For life, after all is process, and the process doesn't end while we are on earth.....maybe not after either. We have to wait to find that out :)
Recently I have been attending 12 Steps for Christians, as well as my Saturday Morning Eye Opener AA meeting. It is a wonderful group of human growth in Christian love.
So many of the people present are "born again."
And I have never felt that way. Born again.
Last week during the meeting I had another ah-ha experience that builds on the foundation of my peace with my mother. I explained it this way to the group at the meeting:
I was Born Again at my baptism when I was a couple weeks old, and then I acknowledged that at my confirmation ceremony. I have never felt away from God, even in my drinking years I prayed and knew God was with me. That's how I found sobriety. You see, I had a mother who taught me that I am Jesus's little lamb. And I believed it because she believed it. And it has been proven again and again as I realize how God has done for me what I could not do for myself. That has made all the difference in my life. My mother didn't give me what I wanted, that is true. But she gave me what I needed--the most important gift she could have given me; the knowledge that I am Jesus's little lamb.
And I still am.
And always well be.
Just a stranger here, heaven is my home.
My mother's faith, her bringing Jesus into everything (which drove me nuts, but always being forced to think of her words to take Jesus along has saved me from a few really bad things) I found this wonderful life into which I have been "born again."
I didn't know my purpose when I was drinking. I read all those self help books of the 70's and 80's, took psychology courses, but just couldn't find the answers to my existential search.

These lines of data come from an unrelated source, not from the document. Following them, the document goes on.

Relaxed surfaces of CoVO4 (Cmcm)

Miller indices refer to the conventional cell with roughly a = 5.5 Å, b = 8.1 Å, c = 5.8 Å. A slab's termination, or an adsorbate's site, needn't be the most stable one. Unless it was free, the lattice is the bulk crystal's, which may come from another functional.

A (011) slab (8 Co, 32 O and 8 V atoms, net moment 4 μB), relaxed in r2SCAN+U:
48
Lattice="5.4507 0 0 0 9.9624 0 0 0 23.9295" pbc="T T F"
O 0 1.62 7.104
O 5.445 6.495 7.375
O 1.386 9.033 7.429
O 4.058 9.041 7.428
V 5.445 8.176 7.949
Co 2.72 9.809 8.418
Co 5.447 5.15 8.52
V 5.447 1.763 8.676
O 0.006 3.419 9.067
O 1.484 0.963 9.367
O 3.95 0.967 9.362
O 5.442 8.085 9.614
O 2.726 3.316 9.705
O 4.179 5.748 9.761
O 1.262 5.754 9.763
O 2.716 8.273 9.77
V 2.723 4.852 10.3
Co 2.723 1.667 10.671
Co 5.45 6.701 10.874
V 2.722 8.425 11.379
O 2.723 0.095 11.682
O 1.479 2.379 11.947
O 3.978 2.373 11.936
O 2.734 4.753 11.939
O 0.014 5.208 12.013
O 1.247 7.589 12.017
O 4.198 7.582 12.005
O 5.446 9.868 12.266
V 0.001 1.536 12.575
Co 2.739 3.253 13.078
Co 5.436 8.292 13.28
V 0.024 5.112 13.652
O 5.445 1.68 14.184
O 1.481 4.199 14.215
O 4.032 4.206 14.169
O 5.421 6.645 14.249
O 2.722 1.864 14.331
O 1.211 8.988 14.586
O 4.193 8.981 14.585
O 2.681 6.518 14.873
V 2.699 8.173 15.266
Co 2.74 4.788 15.416
Co 5.42 0.139 15.536
V 2.694 1.772 15.997
O 1.311 0.9 16.519
O 4.088 0.923 16.524
O 2.681 3.449 16.568
O 2.699 8.312 16.838

A (011) slab with H added as an adsorbate (8 Co, 1 H, 32 O and 8 V atoms, net moment 15 μB), relaxed in r2SCAN+U with the first 16 atoms held:
49
Lattice="5.4507 0 0 0 9.9624 0 0 0 23.9295" pbc="T T F"
O 0.033 1.362 5.831
O 0.038 6.405 5.969
O 4.127 8.898 6.086
O 1.434 8.963 6.104
V 0.029 8.068 6.593
Co 2.714 9.68 7.14
Co 0.001 5.142 7.2
V 5.428 1.687 7.371
O 5.426 3.406 7.502
O 3.898 0.967 8.048
O 1.412 0.976 8.16
O 5.447 8.017 8.269
O 2.702 3.314 8.447
O 1.279 5.748 8.529
O 4.166 5.747 8.518
O 2.721 8.264 8.472
V 2.721 4.856 9.054
Co 2.69 1.669 9.406
Co 5.444 6.684 9.596
V 2.709 8.408 10.105
O 2.711 0.067 10.41
O 3.968 2.349 10.688
O 1.456 2.358 10.71
O 2.72 4.753 10.692
O 5.448 5.202 10.726
O 4.189 7.592 10.731
O 1.24 7.601 10.76
O 5.437 9.891 11.045
V 5.433 1.552 11.342
Co 2.717 3.279 11.848
Co 5.41 8.274 12.034
V 5.448 5.102 12.37
O 1.423 4.215 12.904
O 4.028 4.207 12.887
O 5.439 1.698 12.985
O 5.415 6.653 12.997
O 2.723 1.953 13.18
O 4.081 8.956 13.247
O 1.177 8.987 13.409
O 2.659 6.694 13.906
V 2.704 8.309 14.076
Co 2.737 4.826 14.226
Co 0.045 0.338 14.325
V 2.774 1.905 14.858
O 4.123 0.858 15.36
O 1.419 1.023 15.397
O 2.818 3.456 15.525
O 2.834 8.498 15.807
H 3.179 9.381 16.053

A (011) slab with H added as an adsorbate (8 Co, 1 H, 32 O and 8 V atoms, net moment 19 μB), relaxed in r2SCAN+U with the first 16 atoms held:
49
Lattice="5.4507 0 0 0 9.9624 0 0 0 23.9295" pbc="T T F"
O 0.033 1.362 5.831
O 0.038 6.405 5.969
O 4.127 8.898 6.086
O 1.434 8.963 6.104
V 0.029 8.068 6.593
Co 2.714 9.68 7.14
Co 0.001 5.142 7.2
V 5.428 1.687 7.371
O 5.426 3.406 7.502
O 3.898 0.967 8.048
O 1.412 0.976 8.16
O 5.447 8.017 8.269
O 2.702 3.314 8.447
O 1.279 5.748 8.529
O 4.166 5.747 8.518
O 2.721 8.264 8.472
V 2.721 4.859 9.055
Co 2.692 1.663 9.417
Co 5.439 6.695 9.602
V 2.703 8.403 10.098
O 2.708 0.086 10.437
O 1.469 2.396 10.741
O 3.966 2.389 10.729
O 2.722 4.747 10.707
O 1.263 7.582 10.713
O 4.139 7.566 10.699
O 5.445 5.252 10.786
O 5.435 0.061 11.032
V 5.441 1.631 11.399
Co 2.722 3.298 11.861
Co 5.397 8.31 12.098
V 5.45 5.114 12.425
O 1.47 4.239 12.949
O 3.987 4.224 12.945
O 0.033 1.737 13.089
O 5.425 6.576 13.149
O 2.735 1.984 13.295
O 4.04 9.098 13.559
O 1.19 9.05 13.708
Co 2.734 4.903 14.227
O 2.704 6.647 14.224
Co 5.399 0.336 14.333
V 2.686 8.37 14.379
V 2.804 2.022 14.943
O 4.184 1.224 15.471
O 2.756 3.651 15.522
O 1.417 1.05 15.622
O 2.714 8.75 15.945
H 1.802 0.258 16.078

A (011) slab with H added as an adsorbate (8 Co, 1 H, 32 O and 8 V atoms, net moment 13 μB), relaxed in r2SCAN+U with the first 16 atoms held:
49
Lattice="5.4507 0 0 0 9.9624 0 0 0 23.9295" pbc="T T F"
O 0.033 1.362 5.831
O 0.038 6.405 5.969
O 4.127 8.898 6.086
O 1.434 8.963 6.104
V 0.029 8.068 6.593
Co 2.714 9.68 7.14
Co 0.001 5.142 7.2
V 5.428 1.687 7.371
O 5.426 3.406 7.502
O 3.898 0.967 8.048
O 1.412 0.976 8.16
O 5.447 8.017 8.269
O 2.702 3.314 8.447
O 1.279 5.748 8.529
O 4.166 5.747 8.518
O 2.721 8.264 8.472
V 2.721 4.855 9.051
Co 2.687 1.668 9.405
Co 5.441 6.687 9.596
V 2.716 8.41 10.104
O 2.711 0.069 10.407
O 1.459 2.362 10.704
O 3.954 2.355 10.678
O 2.719 4.75 10.693
O 5.44 5.198 10.735
O 1.245 7.586 10.741
O 4.187 7.589 10.747
O 5.442 9.857 11.025
V 5.427 1.529 11.34
Co 2.714 3.258 11.816
Co 0.001 8.278 12.022
V 5.446 5.09 12.372
O 5.4 1.673 12.948
O 1.442 4.197 12.904
O 4.002 4.2 12.904
O 0.004 6.628 12.983
O 2.715 1.91 13.146
O 1.278 8.969 13.322
O 4.21 8.953 13.346
O 2.728 6.551 13.973
V 2.734 8.268 14.072
Co 2.718 4.806 14.21
Co 0.017 0.104 14.292
V 2.668 1.874 14.801
O 1.311 1.063 15.272
O 4.081 0.874 15.439
O 2.699 3.517 15.437
O 2.751 8.634 15.636
H 3.669 0.089 15.88

A (011) slab with H added as an adsorbate (8 Co, 1 H, 32 O and 8 V atoms, net moment 15 μB), relaxed in r2SCAN+U with the first 16 atoms held:
49
Lattice="5.4507 0 0 0 9.9624 0 0 0 23.9295" pbc="T T F"
O 0.033 1.362 5.831
O 0.038 6.405 5.969
O 4.127 8.898 6.086
O 1.434 8.963 6.104
V 0.029 8.068 6.593
Co 2.714 9.68 7.14
Co 0.001 5.142 7.2
V 5.428 1.687 7.371
O 5.426 3.406 7.502
O 3.898 0.967 8.048
O 1.412 0.976 8.16
O 5.447 8.017 8.269
O 2.702 3.314 8.447
O 1.279 5.748 8.529
O 4.166 5.747 8.518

I thought my search had to do with being happy. What, oh what would make me happy? That's what I needed to pursue. Getting sober (because that's the blessed journey chosen for me and for which I am grateful) and being exposed to the wonderful people who are trying to live life by the 12 Steps has taught me that happiness is not the goal.
The goal is: Become the person God means me to be.
Sometimes that is a lot of work. Sometimes that means going against the grain. Sometimes that means pain. But it always means growth.
And,
this is the good part,
living the right kind of life has created the byproduct of happiness!
Ah-ha! Don't search for happiness. Happiness is the byproduct of living the right kind of life!
How simple.
Yet hard.
And all of this,
all of this
if one traces back the path of my life, goes to this:
A young woman with her little girl on her lap teaching her that she is Jesus's little lamb.
Today, my 18th Anniversary of Sobriety, I honor my mother, Florence M. Meyer, her lessons, her life, her gifts to me. Mom, you did well. Thank you for being my angel on this earth.
When I die, I can't wait to sit on your lap again!